Getting Started

# Import the NumPy and Pandas packages

NumPy Practice

Arrays have the same underlying structure as lists, except that all items inside of it must have be same data type. We can construct them using np.array() and index them the exact same way

# Create two NumPy arrays; one from 1-5, and another from 6-10

# Retrieve the first element from your arrays

# Retrieve the first 3 elements from your arrays

We can do mathematical operations between arrays such as addition and subtraction!

# Add, subtract and multiply your arrays

# Find the sum of all elements in your arrays

# Create a 3x3 array of values from 1-9

# Confirm that your array has dimensions of 3x3

Sometimes, it can be important for us to choose/know the data type of the elements inside our array!
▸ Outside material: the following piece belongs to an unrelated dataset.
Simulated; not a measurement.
{"title": "Infrared bands before and after a step. SiH₂Cl₂(g) → SiH₂Cl* + Cl*, at neighbouring atoms of two dimers in one row (bare Ge and bare Ge) on otherwise H-covered Si(001)-2×1", "sort": "dissociative adsorption", "process": "epitaxy on Si from the vapour, or its doping, pretreatment or contamination", "equation": "SiH₂Cl₂(g) → SiH₂Cl* + Cl*", "surface": "H-covered Si(001)-2×1: rows of dimers, eight to a cell. Each dangling bond bears H, except at the reacting site. The site is neighbouring atoms of two dimers in one row (Ge and Ge), which are bare. What it costs to uncover a site isn't counted. In the equation, * marks a group on the surface.", "molecules": ["dichlorosilane"], "series": [{"series": "dissociative adsorption, as the reaction changes (crystal: Si; face: (001)-2×1; cover of the other sites: H; at neighbouring atoms of two dimers in one row (bare Ge and bare Ge))", "what_changes": "the reaction", "here": "SiH₂Cl₂(g) → SiH₂Cl* + Cl*"}, {"series": "dissociative adsorption, as the site's atoms change (reaction: SiH₂Cl₂(g) → SiH₂Cl* + Cl*; crystal: Si; face: (001)-2×1; cover of the other sites: H; site: neighbouring atoms of two dimers in one row)", "what_changes": "the site's atoms", "here": "at neighbouring atoms of two dimers in one row (bare Ge and bare Ge)"}, {"series": "dissociative adsorption, as the site changes (reaction: SiH₂Cl₂(g) → SiH₂Cl* + Cl*; crystal: Si; face: (001)-2×1; cover of the other sites: H; site's atoms: Ge and Ge)", "what_changes": "the site", "here": "at neighbouring atoms of two dimers in one row (bare Ge and bare Ge)"}], "method": {"structures": "The slab has 7 atomic layers, and was built at the bulk's r²SCAN+rVV10 lattice constants. Its lowest two layers are held, as is the underside's ending of H. The top's reconstruction and cover were chosen, and weren't tested against others. A learned potential (or in a few steps a rule) proposed the step's product, and r²SCAN+rVV10 in our DFT code relaxed it and the surface before the step. Lower forms may exist. The periodic cell is 15.37 by 15.37 Å at 90°, with about 10 Å of vacuum along z. For this record each method relaxed all but the 64 held atoms again, in that same cell, by our quasi-Newton optimiser on VASP's forces, to 0.015 eV/Å unless a doubt says otherwise.", "dft": "Plane-wave PAW DFT in VASP 6.6.1, with a cutoff of 520 eV, the single k-point (0.25, 0.25), Gaussian smearing of 0.02 eV, a dipole correction, and no spin unless a note says so. A value is r²SCAN+rVV10's unless it names another method.", "vibrations": "Each method's force constants are from central differences of its forces, at ±0.03 Å, or ±0.015 Å for an H on C, N, O, F or another H. Only the atoms whose positions are listed move: the added and the reacting groups, some other groups whose bond to H the step stretches, shortens or turns, and some of the atoms that hold them. The others are held in place, and atoms that a translation of the slab relates share their constants.", "bands": "A band gathers nearby modes with one assignment, and gives their summed intensity and their mean wavenumber, weighted by the intensities of r²SCAN+rVV10's modes. Another method's modes, and those with every moving H replaced by D, are matched by overlap, and left out where that is poor. Modes under 300 cm⁻¹ aren't given, nor the slab's own, nor most that are dark because like groups move out of phase. A band's coupling is the kinetic energy that the held neighbours would have as free masses, as a share of its own. It's stated from 4%, where the band is less sure, and the band is left out from 8%, or from 30% for a ligand's own motion. Some that are given still lie among the slab's own phonons, and would mix with them.", "assignments": "Our code makes the assignments, by each bond's share of the potential energy and the bends' kinetic energies. “On” lists a group's bonded neighbours, and a dash says nothing of a bond's order. A force constant is the Cartesian one between the bond's two atoms, along the bond, and not a valence one.", "intensities": "An intensity is the usual double-harmonic one, per mole of cells, for only the named directions of the field. The normal one is from the slope of the whole cell's dipole, so it includes the slab's screening, and is that for a field in the vacuum. The in-plane one sums both directions, from PBEsol's Born charges by perturbation theory, with no dipole correction. These are rough on so few k-points, and what their sum misses zero by is taken off the slab's own heavy atoms.", "anharmonicity": "“With anharmonicity” is an estimate for stretches of H, which takes each bond as a Morse oscillator whose exponent is from DFT's forces at ±0.06 Å, with one exponent for all of a carbon's H. It's rough for hydrogen-bonded groups."}, "known_errors": ["Against 31 measured bands of groups on semiconductors, r²SCAN+rVV10's wavenumbers (with anharmonicity for stretches of H, and otherwise harmonic) are a median 0.6% off, or 12 cm⁻¹, with 12 too high. 30 are within 6%, and the worst is 7% off. Of 23 differences of 20 cm⁻¹ or more between like bands, 23 have the right sign, and their median error is 30%. That passed our marks, which were a median of 2.5%, nine in ten within 6%, four signs in five, and differences to 50%.", "Intensities weren't checked on surfaces. In 21 measured bands of 8 small gases, r²SCAN+rVV10's are a median 18% off, and lie between 0.7 and 1.6 times the measured ones, which are themselves unsure by 10 to 20%.", "On Si and Ge, the dipole slopes of equivalent H atoms differ by up to about 0.02 e, most often in r²SCAN+rVV10. So one group's intensity is noisy by 20 to 40%, and a weak band's by twofold or more.", "On 10 structures, letting one more shell of atoms move moved the bands above 1200 cm⁻¹ by a median of under 0.1% (at most 0.9%), and moved or split the lower ones by a median 0.7% (at most 7.4%). The former's intensities of over 10 km/mol changed by a median of under 1% (at most 87%).", "On 3 structures, a cutoff of 800 eV with finer grids moved the bands above 1200 cm⁻¹ by a median 0.4% (at most 0.9%), and moved or split the lower ones by a median 0.2% (at most 2.1%). The former's intensities of over 10 km/mol changed by a median 3% (at most 4%).", "Wavenumbers are unscaled, and are for this one structure at rest, with its periodic images moving in phase. Overtones, Fermi resonances, line widths, temperature, other conformers and sites, and coupling to groups that are held are all left out."], "after_the_step": {"moving_atoms": "Ge₂SiH₂Cl₂", "modes_given": "9 of 21", "bands": [{"assignment": "Si–H stretch of SiH₂ on Cl and Ge", "at": "Si159", "modes": 2, "harmonic_per_cm": {"r²SCAN+rVV10": 2197, "rev-vdW-DF2": 2123, "PBEsol": 2126}, "range_per_cm": [2188, 2217], "by_field_per_cm": {"normal": 2216, "in_plane": 2193}, "with_anharmonicity_per_cm": 2118, "harmonic_with_D_per_cm": 1578, "normal_intensity_km_per_mol": {"r²SCAN+rVV10": 28, "rev-vdW-DF2": 19, "PBEsol": 14}, "in_plane_intensity_km_per_mol": {"PBEsol": 160}, "bond_Å": {"r²SCAN+rVV10": 1.484, "rev-vdW-DF2": 1.496, "PBEsol": 1.499}, "force_constant_eV_per_Å2": 16.7}, {"assignment": "scissor of SiH₂ on Cl and Ge", "at": "Si159", "modes": 1, "harmonic_per_cm": {"r²SCAN+rVV10": 921, "rev-vdW-DF2": 888, "PBEsol": 867}, "harmonic_with_D_per_cm": 666, "normal_intensity_km_per_mol": {"r²SCAN+rVV10": 4.9, "rev-vdW-DF2": 9.0, "PBEsol": 6.7}, "in_plane_intensity_km_per_mol": {"PBEsol": 130}}, {"assignment": "wag of SiH₂ on Cl and Ge", "at": "Si159", "modes": 1, "harmonic_per_cm": {"r²SCAN+rVV10": 808, "rev-vdW-DF2": 775, "PBEsol": 757}, "harmonic_with_D_per_cm": 603, "normal_intensity_km_per_mol": {"r²SCAN+rVV10": 110, "rev-vdW-DF2": 78, "PBEsol": 80}, "in_plane_intensity_km_per_mol": {"PBEsol": 230}}, {"assignment": "twist of SiH₂ on Cl and Ge", "at": "Si159", "modes": 1, "harmonic_per_cm": {"r²SCAN+rVV10": 705, "rev-vdW-DF2": 675, "PBEsol": 664}, "harmonic_with_D_per_cm": 505, "normal_intensity_km_per_mol": {"r²SCAN+rVV10": 3.3, "rev-vdW-DF2": 4.2, "PBEsol": 2.5}, "in_plane_intensity_km_per_mol": {"PBEsol": 4.3}}, {"assignment": "Si–Cl stretch of Cl on Si", "at": "Cl161", "modes": 1, "harmonic_per_cm": {"r²SCAN+rVV10": 550, "rev-vdW-DF2": 526, "PBEsol": 539}, "harmonic_with_D_per_cm": 538, "normal_intensity_km_per_mol": {"r²SCAN+rVV10": 19, "rev-vdW-DF2": 19, "PBEsol": 20}, "in_plane_intensity_km_per_mol": {"PBEsol": 84}, "bond_Å": {"r²SCAN+rVV10": 2.05, "rev-vdW-DF2": 2.067, "PBEsol": 2.057}, "force_constant_eV_per_Å2": 15.3}, {"assignment": "rock of SiH₂ on Cl and Ge", "at": "Si159", "modes": 1, "harmonic_per_cm": {"r²SCAN+rVV10": 475, "rev-vdW-DF2": 452, "PBEsol": 444}, "harmonic_with_D_per_cm": 366, "normal_intensity_km_per_mol": {"r²SCAN+rVV10": 1.1, "rev-vdW-DF2": 2.1, "PBEsol": 1.8}, "in_plane_intensity_km_per_mol": {"PBEsol": 0.5}}, {"assignment": "Ge–Cl stretch of Cl on Ge", "at": "Cl160", "modes": 1, "harmonic_per_cm": {"r²SCAN+rVV10": 381, "rev-vdW-DF2": 364, "PBEsol": 375}, "harmonic_with_D_per_cm": 381, "normal_intensity_km_per_mol": {"r²SCAN+rVV10": 13, "rev-vdW-DF2": 11, "PBEsol": 11}, "in_plane_intensity_km_per_mol": {"PBEsol": 9.2}, "bond_Å": {"r²SCAN+rVV10": 2.19, "rev-vdW-DF2": 2.209, "PBEsol": 2.189}, "force_constant_eV_per_Å2": 11.3}, {"assignment": "Ge–Si stretch of SiH₂ on Cl and Ge", "at": "Si159", "share_percent": 75, "modes": 1, "harmonic_per_cm": {"r²SCAN+rVV10": 342, "rev-vdW-DF2": 330, "PBEsol": 333}, "harmonic_with_D_per_cm": 332, "normal_intensity_km_per_mol": {"r²SCAN+rVV10": 0.0, "rev-vdW-DF2": 0.0, "PBEsol": 0.0}, "in_plane_intensity_km_per_mol": {"PBEsol": 0.8}, "bond_Å": {"r²SCAN+rVV10": 2.381, "rev-vdW-DF2": 2.396, "PBEsol": 2.384}, "force_constant_eV_per_Å2": 8.4}], "agreement": "rev-vdW-DF2's wavenumbers lie a mean 4.1% below r²SCAN+rVV10's, and it agrees on the order of 8 of 8 pairs of bands 20 to 200 cm⁻¹ apart. PBEsol's wavenumbers lie a mean 4.2% below r²SCAN+rVV10's, and it agrees on the order of 8 of 8 pairs of bands 20 to 200 cm⁻¹ apart.", "positions_Å": "Ge11 8.38 7.66 13.80; Ge15 8.42 11.57 13.69; Si159 7.21 7.12 15.81; Cl160 7.68 11.77 15.74; Cl161 6.29 8.70 16.73; H162 6.15 6.17 15.41; H163 8.12 6.47 16.78"}, "difference_spectrum": {"about": "r²SCAN+rVV10's harmonic spectrum of the moving groups alone, after the step less before, for a field along the normal, with Gaussian lines 20 cm⁻¹ wide at half height. These are its largest peaks above 990 cm⁻¹ that come from the bands given, each as the km/mol of one line of the same height. A band that only shifts shows as a loss beside a gain, and gases aren't included. Nor are any groups that were held, whose intensities can change by as much or more, as an adsorbate screens or turns them.", "peaks": [{"per_cm": 2217, "gain": 28, "mostly": "Si–H stretch of SiH₂ on Cl and Ge"}]}, "notes": ["No bands were calculated before the step, where the reacting site has only bare atoms."], "run_times": ["r²SCAN+rVV10 relaxation in VASP, after a rough warm-up in PBEsol (163 atoms): 1,852 s on 32 vCPUs (AMD EPYC).", "r²SCAN+rVV10 force constants and dipole derivatives by finite differences in VASP, after a rough warm-up in PBEsol, 2 runs (163 atoms): 9,886 to 10,956 s each on 32 vCPUs (AMD EPYC).", "rev-vdW-DF2 relaxation in VASP, after a rough warm-up in PBEsol (163 atoms): 943 s on 16 vCPUs (AMD EPYC).", "rev-vdW-DF2 force constants and dipole derivatives by finite differences in VASP, after a rough warm-up in PBEsol (163 atoms): 22,682 s on 16 vCPUs (AMD EPYC).", "PBEsol relaxation in VASP, after a rough warm-up in PBEsol (163 atoms): 780 s on 16 vCPUs (AMD EPYC).", "PBEsol force constants and dipole derivatives by finite differences in VASP, after a rough warm-up in PBEsol (163 atoms): 10,966 s on 16 vCPUs (AMD EPYC).", "PBEsol Born charges by perturbation theory in VASP, after a rough warm-up in PBEsol (163 atoms): 3,731 s on 16 vCPUs (AMD EPYC)."]}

# Recreate the same array but with a float data type instead of integer

# Confirm that your array have a float data type

Pandas Practice

Pandas Data Frames have the same underlying structure as Python dictionaries. We can create them by using pd.DataFrame() and index them the exact same way

# Create a data frame with two columns; one with your three favorite foods and
# another the values 1-3

Important Functions:

Below are some important functions that can help you analyze your data. Do NOT get overwhelmed trying to remember all of them, just practice using them and examining the outputs (you can always search these up later!)

Examining your data:

.head(): shows first 5 observations of data
.info(): shows number of rows, columns, blank (“null”) values, and the data types of each variable
.dtype: shows the underlying data type (integers, floats, etc.)

Analyzing your data:

.min(): Minimum value of a column
.max(): Maximum value of a column
.mean(): Average value of a column
.median(): Median value of a column
.sum(): Sum of all values in a column
.corr(): Shows correlation between columns
.value_counts(): Shows number of observations per value in a column
.nunique(): Shows the amount of unique observations in a column

# DO NOT REMOVE #

from google.colab import drive
drive.mount('/content/drive')

# DO NOT REMOVE #

Mounted at /content/drive

Importing data into Google Collab is different than on other Python environments. To prepare for data importing for this worksheet you can follow the steps below: 1) Download the data at: https://www.kaggle.com/datasets/sootersaalu/amazon-top-50-bestselling-books-2009-2019 (you might need to make an account)

Run the code chunk above
Go to Google Drive, and upload the file

# Import the bestsellers dataset and view the head

# Use .info() to see more details about our dataset

# Let's check the type of our dataset!

# Retrieve the "User Rating" column from our dataset

# Find the *data type* of the "User Rating" column

# Find the average amount of reviews in this dataset

# Find the cheapest and most expensive book prices in our dataset

# Find the names of the cheapest and most expensive books

# Which authors have produced the most bestselling books

# Find the books that have a user rating less than 4

# How many of those books have less than 10,000 reviews?

# Find the correlation between User Rating and Reviews